Have you tried in with a larger workload or just a single forward pass?
I think the startup might take much longer in the multi-processing case, so it’s maybe still faster in the long run.
But as I said, it’s a lot of speculation, since I haven’t used this approach yet.

elepherai · August 22, 2019, 11:46am

@ahkarami @ptrblck Failed to use this code to inference multiple models on single GPU on windows.

RuntimeError: cuda runtime error (71) : operation not supported at C:\w\1\s\windows\pytorch\torch/csrc/generic/StorageSharing.cpp:245

Could you pls help me to solve this problem?

ahkarami · August 22, 2019, 8:00pm

Unfortunately I haven’t worked PyTorch in Windows.

ptrblck · August 22, 2019, 10:29pm

Your error seems to be this one.

peterjc123 · August 23, 2019, 1:34am

Actually, you can’t share models across processes on Windows, but you can share tensors instead.

elepherai · August 23, 2019, 3:29am

Thanks ptrblck.

I have used if-clause protection, but still run into this issue.

elepherai · August 23, 2019, 3:33am

Thanks peterjc123,

Could you share more details?

I’m using three instance segmentation models which were trained by maskrcnn-benchmark, and would like to inference by using multiprocessing.

How to share tensors across processes on Windows?

peterjc123 · August 23, 2019, 4:29am

What about starting three web servers with different ports?

elepherai · August 23, 2019, 4:42am

That is a way, but I just want to run locally.
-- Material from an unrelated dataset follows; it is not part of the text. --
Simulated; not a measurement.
{"formula": "La4Ru2In", "space_group": "P1", "property": "plasma frequency and Fermi velocity", "method": {"name": "r²SCAN", "program": "The DFT code and BoltzTraP2 26.3.1", "known_error": "In our tests on 28 metals, its plasma frequencies missed the measured ones by 13% in the median and were mostly too high, most of all in the magnets Fe and FeSn, at 1.7 and 2.6 times the measured."}, "notes": ["BoltzTraP2 interpolated the bands from 2272 irreducible k-points. The sums over the Fermi surface are at 300 K, without spin–orbit coupling. The plasma frequency is Drude's, unscreened. All electrons are taken to have one mean free path λ, which isn't calculated. Correlations that make electrons heavier are left out."], "caution": "The crystal's structure or ground state is in some doubt; see the notes after the results.", "values": {"plasma_frequency_eV": 1.22, "rms_fermi_velocity_1e5_m_per_s": 1.6, "resistivity_times_mean_free_path_1e-16_ohm_m2": 57.1, "lowest_plasma_frequency_eV": 1.15, "highest_plasma_frequency_eV": 1.28, "resistivity_times_mean_free_path_along_best_axis_1e-16_ohm_m2": 54.5, "resistivity_times_mean_free_path_along_worst_axis_1e-16_ohm_m2": 61.0}, "structure": {"cell": {"a": 7.146, "b": 7.348, "c": 8.761, "alpha": 107.25, "beta": 99.24, "gamma": 105.23}, "sites": [["La", "1a", 0, 0, 0], ["La", "1a", 0.0295, 0.8983, 0.4238], ["La", "1a", 0.2124, 0.6136, 0.7736], ["La", "1a", 0.3984, 0.543, 0.1901], ["La", "1a", 0.5752, 0.3897, 0.5607], ["La", "1a", 0.5499, 0.0412, 0.1235], ["La", "1a", 0.6251, 0.9274, 0.617], ["La", "1a", 0.8377, 0.4587, 0.0041], ["Ru", "1a", 0.22, 0.8471, 0.1502], ["Ru", "1a", 0.5688, 0.6181, 0.8518], ["Ru", "1a", 0.7068, 0.5329, 0.3346], ["Ru", "1a", 0.9241, 0.1845, 0.6525], ["In", "1a", 0.0018, 0.3523, 0.3772], ["In", "1a", 0.3255, 0.2017, 0.8127]], "relaxed_in": "r²SCAN", "starting_structure": "a calculated one from the Alexandria database"}, "ground_state": {"method": "r²SCAN", "program": "dft", "energy_above_hull_meV_per_atom": 69, "magnetic_order": "none"}, "notes_on_the_results": {"notes": ["The plasma frequency is 1.28 eV at 16° from [1−10], 1.23 at 6° from [111] and 1.15 at 10° from [10−1], with a root mean square of 1.22. On their own k-mesh, these sums have 0.66 states per eV and atom at the Fermi level.", "The resistivity times λ is 54.5 × 10⁻¹⁶ Ω m² at 7° from b, 56.0 at 15° from [111] and 61.0 at 6° from [10−1], with a harmonic mean of 57.1.", "The remaining notes are on the crystal's structure and ground state.", "The crystal's relaxation moved far from the starting structure."]}, "run_times": {"this_property": ["r²SCAN single point with band energies, 8 runs (14 atoms, 120 k-points): from 76 s (bands at 284 k-points) to 6.3 min (bands at 772 k-points) on 16 vCPUs, summing to 20 min.", "BoltzTraP2, band interpolation and Boltzmann transport, 4 runs (14 atoms, 7 bands): from 3 s (106 irreducible k-points) to 19 s (2,272 irreducible k-points) on 4 vCPUs (Intel Xeon), summing to 29 s.", "Together these used 5.5 vCPU-hours."]}}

peterjc123 · August 23, 2019, 4:47am

That is also possible, use multiprocessing and pass model paths and two queues (input/output) as arguments and then push tensors into the input queue and retrieve the answers from the output queue.

elepherai · August 23, 2019, 5:49am

Thanks!

What’s diffenrence between this solution and multiprocessing.Pool?

Do you mean that I should load a single model in each process and use the producer-consumer pattern like queues to input/output?